Task statement:
Take from the records below each line that holds "with".

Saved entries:
※ ※ ※

Relaxed point defects in Sc3ZrN3 (I-43m)

Each is one defect in a periodic cell, named by the atoms that it adds and removes. Nearby atoms may have rearranged, and its site needn't be the most stable one. Unless it was free, the lattice is the bulk crystal's, which may come from another functional.

One interstitial N atom (N37Sc36Zr12), relaxed in r2SCAN with the lattice free:
85
Lattice="-0.0024 -9.0704 -0.0038 0.0024 0.0038 9.0704 -13.6131 4.5335 4.5335" pbc="T T T"
N -1.144 -5.688 1.139
Sc -1.128 -3.517 1.139
N -3.388 1.125 1.136
Zr -1.148 -7.882 1.195
N -3.403 -3.409 1.156
Zr -5.727 -5.729 3.349
Zr -3.356 -3.361 3.346
N -1.144 -7.938 3.39
Sc -10.111 -5.692 3.386
N -7.934 -5.677 3.4
Sc -1.042 -5.676 3.401
Sc -8.059 -3.404 3.403
N -1.153 -3.403 3.398
N -3.402 -1.163 3.4
N -7.947 -1.145 3.384
Sc -5.682 -1.042 3.396
Sc -3.405 1.028 3.396
N -5.681 1.145 3.402
Sc -1.151 -1.152 3.503
Sc -10.212 -1.138 3.494
Sc -7.939 1.13 3.502
Sc -1.128 -7.938 5.561
Sc -7.954 -1.15 5.572
Sc -10.231 1.121 5.571
N -3.403 -7.921 5.669
Sc -8.059 -5.674 5.674
Zr -3.356 -5.732 5.717
N -1.153 -5.68 5.674
N -12.489 -3.414 5.663
Sc -10.215 -3.409 5.668
N -7.92 -3.407 5.671
Zr -5.747 -3.354 5.724
Sc -1.033 -3.419 5.659
N -5.683 -1.164 5.671
Sc -12.485 -1.141 5.667
N -10.215 -1.137 5.689
N -1.137 -1.144 5.688
Sc -3.422 -1.04 5.661
Sc -5.683 1.03 5.676
N -7.949 1.127 5.695
N -12.485 1.159 5.667
Zr -12.416 3.385 5.736
N -10.228 3.388 5.677
Zr -1.243 -1.237 7.841
N -7.947 -5.694 7.933
N -3.402 -5.677 7.915
Sc -10.212 -5.584 7.94
Sc -1.151 -5.575 7.925
Sc -7.954 -3.506 7.928
Sc -12.485 -3.411 7.936
N -10.215 -3.389 7.941
N -5.683 -3.406 7.914
N -1.137 -3.39 7.934
Zr -10.262 -1.189 7.889
N -12.462 -1.139 7.938
Sc -5.587 -1.139 7.938
N -3.393 -1.146 7.932
Sc -12.577 1.121 7.921
N -5.694 1.131 7.935
Sc -3.505 1.13 7.939
Zr -7.893 1.176 7.891
N -12.475 3.387 7.926
Sc -5.682 -5.681 8.035
Sc -3.422 -3.417 8.038
Sc -3.405 -5.681 10.106
Sc -5.683 -3.402 10.108
Sc -12.474 3.402 10.098
N -5.681 -5.676 10.222
Sc -7.939 -5.576 10.208
Sc -10.231 -3.507 10.199
N -12.485 -3.411 10.236
N -7.949 -3.382 10.205
Sc -12.577 -1.157 10.199
N -5.694 -1.143 10.209
Sc -3.505 -1.139 10.207
N -12.456 1.126 10.204
Sc -5.575 1.131 10.208
N -10.217 3.378 10.212
Zr -7.893 -1.187 10.254
Zr -10.263 1.173 10.251
N -10.228 -3.4 12.465
Zr -12.416 -3.342 12.462
N -12.475 -1.152 12.465
Sc -12.474 1.02 12.479
N -10.217 1.135 12.456

Relaxed structures: Cd2PCl

Films of Cd2PCl with (11-20) faces were cut to different thicknesses. Each has the bulk's composition, and bare surfaces. Indices refer to the conventional cell of the ordered crystal (P3m1). The in-plane lattice was held at the bulk's, and all atoms relaxed.

The (11-20) surface of Cd2PCl (P3m1), 4.3 Å film, relaxed in PBEsol (Quantum ESPRESSO):
8
Lattice="6.8427 0 0 0 7.4296 0 0 0 15.1591" pbc="T T F"
P 4.131 1.036 6.008
Cd 6.409 0.936 6.799
Cl 1.04 6.296 7.106
Cd 3.815 2.877 7.594
Cd 3.815 6.592 7.565
Cl 1.04 2.581 8.053
Cd 6.409 4.65 8.36
P 4.131 4.751 9.151

The (11-20) surface of Cd2PCl (P3m1), 6.5 Å film, relaxed in PBEsol (Quantum ESPRESSO):
12
Lattice="6.8427 0 0 0 7.4296 0 0 0 17.3182" pbc="T T F"
P 4.121 1.427 6.22
Cd 6.41 0.924 6.797
Cl 1.005 6.276 6.826
Cd 3.804 6.566 7.034
Cd 3.88 2.146 8.659
Cl 0.909 2.438 8.659
P 4.136 4.735 8.659
Cd 6.583 4.872 8.659
Cd 3.804 6.566 10.284
Cd 6.41 0.924 10.521
Cl 1.005 6.276 10.492
P 4.121 1.427 11.098

The (11-20) surface of Cd2PCl (P3m1), 8.6 Å film, relaxed in PBEsol (Quantum ESPRESSO):
16
Lattice="6.8427 0 0 0 7.4296 0 0 0 19.4773" pbc="T T F"
P 4.143 1.268 6.04
Cd 6.404 0.961 6.829
Cl 1.034 6.333 7.134
Cd 3.844 6.617 7.303
Cd 3.844 2.368 8.295
Cl 0.897 2.472 8.596
Cd 6.529 4.891 8.759
P 4.097 4.808 8.933
P 4.097 1.094 10.544
Cd 6.529 1.176 10.718
Cl 0.897 6.187 10.882
Cd 3.844 6.083 11.182
Cd 3.844 2.902 12.174
Cl 1.034 2.618 12.343
Cd 6.404 4.675 12.648
P 4.143 4.983 13.437

Relaxed structures: PdTi2Ge2

Films of PdTi2Ge2 with (100) faces were cut to different thicknesses. Each has the bulk's composition, and bare surfaces. Indices refer to the conventional cell of the ordered crystal (P4/mbm). The in-plane lattice was held at the bulk's, and all atoms relaxed.

The (100) surface of PdTi2Ge2 (P4/mbm), 6.4 Å film, relaxed in r2SCAN (VASP):
10
Lattice="6.4508 0 0 0 3.7816 0 0 0 18.3763" pbc="T T F"
Ge 0.899 1.891 6.507
Ti 5.457 0 6.652
Pd 3.149 1.891 7.709
Ge 5.53 1.891 8.359
Ti 1.092 0 8.555
Ti 4.317 0 9.821
Ge 2.305 1.891 10.018
Pd 6.374 1.891 10.667
Ti 2.232 0 11.724
Ge 4.124 1.891 11.87

The (100) surface of PdTi2Ge2 (P4/mbm), 6.4 Å film, relaxed in PBEsol (GPAW):
10
Lattice="6.4075 0 0 0 3.7616 0 0 0 18.3763" pbc="T T F"
Ge 0.894 1.881 6.523
Ti 5.346 0 6.692
Pd 3.167 1.881 7.683
Ge 5.53 1.881 8.397
Ti 1.081 0 8.596
Ti 4.285 0 9.78
Ge 2.327 1.881 9.979
Pd 6.371 1.881 10.694
Ti 2.142 0 11.684
Ge 4.098 1.881 11.853

The (100) surface of PdTi2Ge2 (P4/mbm), 9.6 Å film, relaxed in r2SCAN (VASP):
15
Lattice="6.4508 0 0 0 3.7816 0 0 0 21.5805" pbc="T T F"
Ge 0.87 1.891 6.519
Ti 5.386 0 6.681
Pd 3.21 1.891 7.654
Ge 5.602 1.891 8.425
Ti 1.114 0 8.54
Ti 4.313 0 9.677
Ge 2.329 1.891 9.958
Pd 0 1.891 10.79
Ge 4.122 1.891 11.622
Ti 2.138 0 11.904
Ti 5.337 0 13.04
Ge 0.848 1.891 13.156
Pd 3.241 1.891 13.926
Ti 1.065 0 14.899
Ge 5.581 1.891 15.062

The (100) surface of PdTi2Ge2 (P4/mbm), 9.6 Å film, relaxed in PBEsol (GPAW):
15
Lattice="6.4075 0 0 0 3.7616 0 0 0 21.5805" pbc="T T F"
Ge 0.862 1.881 6.534
Ti 5.288 0 6.718
Pd 3.19 1.881 7.656
Ge 5.569 1.881 8.446
Ti 1.091 0 8.571
Ti 4.277 0 9.689
Ge 2.311 1.881 9.95
Pd 0 1.881 10.79
Ge 4.097 1.881 11.631
Ti 2.131 0 11.892
Ti 5.317 0 13.01
Ge 0.839 1.881 13.134
Pd 3.218 1.881 13.924
Ti 1.12 0 14.863
Ge 5.546 1.881 15.047

The (100) surface of PdTi2Ge2 (P4/mbm), 12.8 Å film, relaxed in r2SCAN (VASP):
20
Lattice="6.4508 0 0 0 3.7816 0 0 0 24.7848" pbc="T T F"
Ge 0.872 1.891 6.513
Ti 5.403 0 6.662
Pd 3.19 1.891 7.642
Ge 5.583 1.891 8.404
Ti 1.093 0 8.544
Ti 4.322 0 9.665
Ge 2.341 1.891 9.952
Pd 6.446 1.891 10.756
Ge 4.103 1.891 11.649
Ti 2.128 0 11.872
Ti 5.354 0 12.912
Ge 0.877 1.891 13.136
Pd 3.22 1.891 14.029
Ge 5.566 1.891 14.832
Ti 1.097 0 15.12
Ti 4.318 0 16.241
Ge 2.357 1.891 16.38
Pd 6.415 1.891 17.143
Ti 2.178 0 18.123
Ge 4.097 1.891 18.272

The (100) surface of PdTi2Ge2 (P4/mbm), 12.8 Å film, relaxed in PBEsol (GPAW):
20
Lattice="6.4075 0 0 0 3.7616 0 0 0 24.7848" pbc="T T F"
Ge 0.869 1.881 6.536
Ti 5.306 0 6.706
Pd 3.183 1.881 7.654
Ge 5.56 1.881 8.437
Ti 1.079 0 8.583
Ti 4.296 0 9.686
Ge 2.327 1.881 9.952
Pd 0 1.881 10.772
Ge 4.085 1.881 11.658
Ti 2.128 0 11.866
Ti 5.332 0 12.919
Ge 0.881 1.881 13.126
Pd 3.203 1.881 14.013
Ge 5.53 1.881 14.833
Ti 1.093 0 15.099
Ti 4.283 0 16.201
Ge 2.357 1.881 16.348
Pd 6.386 1.881 17.131
Ti 2.103 0 18.079
Ge 4.073 1.881 18.248

Relaxed crystal structures

SrMg2P2 (I4/mmm), relaxed in r2SCAN:
{"group": "I4/mmm", "cell": {"a": 4.155, "c": 13.136}, "sites": [["Sr", "2a", 0, 0, 0], ["Mg", "4d", 0, 0.5, 0.25], ["P", "4e", 0, 0, 0.3649]]}
Relaxed structures: Mo0.25W0.75Se2 on SnSe

In the stack, the two sheets are strained by up to about 3% to share a cell.

The stack (Mo6Se72Sn24W18), relaxed in r2SCAN+rVV10:
120
Lattice="13.3418 0 0 -3.9011 16.9484 0 0 0 23.6329" pbc="T T F"
Sn 2.468 2.161 7.009
Sn 6.915 2.156 7.02
Sn 11.353 2.159 7.02
Sn 2.613 6.395 7
Sn 7.052 6.397 7.013
Sn 11.49 6.393 7.002
Sn -1.707 10.63 7.02
Sn 2.731 10.633 7.019
Sn 7.188 10.636 7.009
Sn -1.569 14.871 7.013
Sn 2.869 14.868 7.002
Sn 7.332 14.869 7.001
Se -0.047 4.201 7.175
Se 4.415 4.194 7.221
Se 8.849 4.196 7.22
Se 0.094 8.425 7.229
Se 4.541 8.444 7.248
Se 8.986 8.438 7.229
Se 0.228 12.671 7.22
Se 4.673 12.675 7.177
Se 9.135 12.668 7.223
Se 0.365 16.913 7.23
Se 4.815 16.899 7.226
Se 9.261 16.918 7.248
Se 2.123 2.099 9.689
Se 6.581 2.062 9.705
Se 11.004 2.085 9.707
Se 2.289 6.308 9.673
Se 6.712 6.326 9.697
Se 11.135 6.306 9.683
Se -2.041 10.536 9.705
Se 2.381 10.559 9.706
Se 6.844 10.574 9.688
Se -1.91 14.8 9.696
Se 2.514 14.78 9.684
Se 7.01 14.781 9.674
Sn 0.181 0.039 9.925
Sn 4.611 0.034 9.91
Sn 9.067 0.017 9.903
Sn 0.304 4.288 9.853
Sn 4.773 4.279 9.903
Sn 9.186 4.273 9.908
Sn 0.446 8.491 9.906
Sn 4.902 8.513 9.925
Sn 9.331 8.507 9.91
Sn 0.564 12.747 9.908
Sn 5.024 12.762 9.856
Sn 9.495 12.754 9.906
Se 1.948 1.102 13.298
Se 5.284 1.114 13.299
Se 8.622 1.121 13.3
Se 11.956 1.109 13.299
Se 0.192 3.926 13.329
Se 3.509 3.93 13.301
Se 6.858 3.939 13.288
Se 10.209 3.933 13.304
Se 1.752 6.761 13.301
Se 5.091 6.756 13.29
Se 8.437 6.757 13.286
Se 11.777 6.762 13.295
Se 0.001 9.597 13.3
Se 3.336 9.583 13.303
Se 6.669 9.577 13.298
Se 10.006 9.588 13.303
Se -1.767 12.414 13.285
Se 1.587 12.407 13.305
Se 4.912 12.4 13.325
Se 8.228 12.403 13.301
Se -0.182 15.23 13.29
Se 3.156 15.236 13.296
Se 6.475 15.234 13.305
Se 9.811 15.231 13.29
Mo 0.301 0.169 14.967
W 3.638 0.177 14.961
Mo 6.977 0.178 14.965
W 10.307 0.185 14.968
W 1.883 2.987 14.98
W 5.204 3.004 14.962
W 8.552 3.007 14.965
W 11.878 2.99 14.981
W 0.111 5.833 14.976
Mo 3.446 5.822 14.966
W 6.784 5.832 14.957
Mo 10.127 5.827 14.963
W -1.64 8.65 14.964
W 5.026 8.641 14.967
W 8.353 8.642 14.962
W 1.679 8.651 14.968
Mo -0.075 11.483 14.965
W 3.262 11.474 14.982
Mo 6.599 11.464 14.981
W 9.928 11.487 14.963
W -1.842 14.298 14.958
W 1.512 14.299 14.964
W 4.827 14.298 14.976
W 8.172 14.293 14.966
Se 1.952 1.095 16.638
Se 5.283 1.114 16.629
Se 8.62 1.117 16.632
Se 11.955 1.102 16.643
Se 0.191 3.932 16.644
Se 3.526 3.935 16.638
Se 6.857 3.94 16.627
Se 10.193 3.94 16.637
Se 1.762 6.763 16.636
Se 5.098 6.754 16.63
Se 8.433 6.757 16.627
Se 11.766 6.765 16.638
Se -0.002 9.591 16.633
Se 3.336 9.575 16.639
Se 6.673 9.57 16.639
Se 10.006 9.586 16.626
Se -1.766 12.415 16.63
Se 1.571 12.413 16.638
Se 4.909 12.408 16.647
Se 8.246 12.409 16.639
Se -0.186 15.231 16.624
Se 3.146 15.24 16.639
Se 6.484 15.236 16.633
Se 9.819 15.229 16.631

※ ※ ※

Result:
One interstitial N atom (N37Sc36Zr12), relaxed in r2SCAN with the lattice free:
Films of Cd2PCl with (11-20) faces were cut to different thicknesses. Each has the bulk's composition, and bare surfaces. Indices refer to the conventional cell of the ordered crystal (P3m1). The in-plane lattice was held at the bulk's, and all atoms relaxed.
Films of PdTi2Ge2 with (100) faces were cut to different thicknesses. Each has the bulk's composition, and bare surfaces. Indices refer to the conventional cell of the ordered crystal (P4/mbm). The in-plane lattice was held at the bulk's, and all atoms relaxed.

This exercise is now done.